What is your favorite sandwich?
A Reuben.

Your house is on fire and you can only save one thing. What is it and why?
My fiancée, Agnes. Because I love her.

What book(s) is on your bedside table right now?
The rough draft of my cookbook which I'm in the middle of editing.

You're having a dinner party and can invite three people, dead or alive, and serve them one thing. Who are they, what do you serve, and why?
Jesus, Michael Jordan, and Guru from Gang Starr. I'd serve them Chicken Adobo because I'd want them to eat food from my culture.

What is your greatest fear?
Failure and sharks.

What is the most overrated ingredient? Underrated?
Most overrated: foie gras and truffles. Most underrated: shrimp paste.

You can have any superpower. What is it and why?
The ability to teleport because I am constantly late to everything.

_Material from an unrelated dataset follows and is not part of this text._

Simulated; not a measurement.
{"formula": "Au", "space_group": "Fm-3m", "property": "the elastic constants, and the bulk, shear and Young's moduli", "method": {"name": "small strains, starting from the crystal as relaxed in PBEsol", "program": "our DFT code", "run_in": "PBEsol", "as_run": ["Our DFT code strained the relaxed crystal, in PBEsol."], "in_general": "The cell is strained slightly along each independent direction, its atoms are relaxed, and the elastic constants are read from the stresses, in the ground state's own method and magnetic order. The moduli are Hill's means for a dense polycrystal at 0 K. They say how a perfect crystal gives at first, and nothing of when it yields or breaks. Our DFT code, VASP or ABINIT gives the forces and stresses, and our own scripts fit the constants to them. Outside our DFT code they also relax the atoms, and they correct VASP's stress for its cutoff."}, "notes": ["Our DFT code strained the relaxed crystal, in PBEsol."], "values": {"bulk_modulus_in_GPa": 176, "shear_modulus_in_GPa": 24, "Young's_modulus_in_GPa": 69}, "structure": {"cell": {"a": 4.082}, "sites": [["Au", "4a", 0, 0, 0]], "relaxed_in": "PBEsol", "starting_structure": "a measured one from the Crystallography Open Database"}, "notes_on_the_results": {"notes": ["Elastic constants in GPa (atoms relaxed under strains of about 2%): C₁₁ = 194, C₁₂ = 167, C₄₄ = 35.4.", "A polycrystal, by Hill's mean: bulk modulus 176 GPa, shear modulus 24.1 GPa, Young's modulus 69.0 GPa, Poisson's ratio 0.43."]}, "run_times": {"this_calculation": ["Our DFT code, PBEsol relaxation in a fixed cell for the elastic constants, 2 runs (1 atom, 28×28×28 k-mesh, 1 step): 10 s each on 4 vCPUs (Intel Xeon)."]}}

What's the first thing you learned to cook?
Rice.

What is the best advice you've ever gotten, and from whom?
When I was younger, my dad and I were playing basketball. He's not very good and I'm not much better, but he noticed that every time I was shooting, my shot would change, so he said to me, "You need to stick to one thing and do that one thing well." And I really hope I've lived up to that.

How do you want to die? Surrounded by loved ones. Or old, telling a really funny joke, and then immediately dying from a heart attack.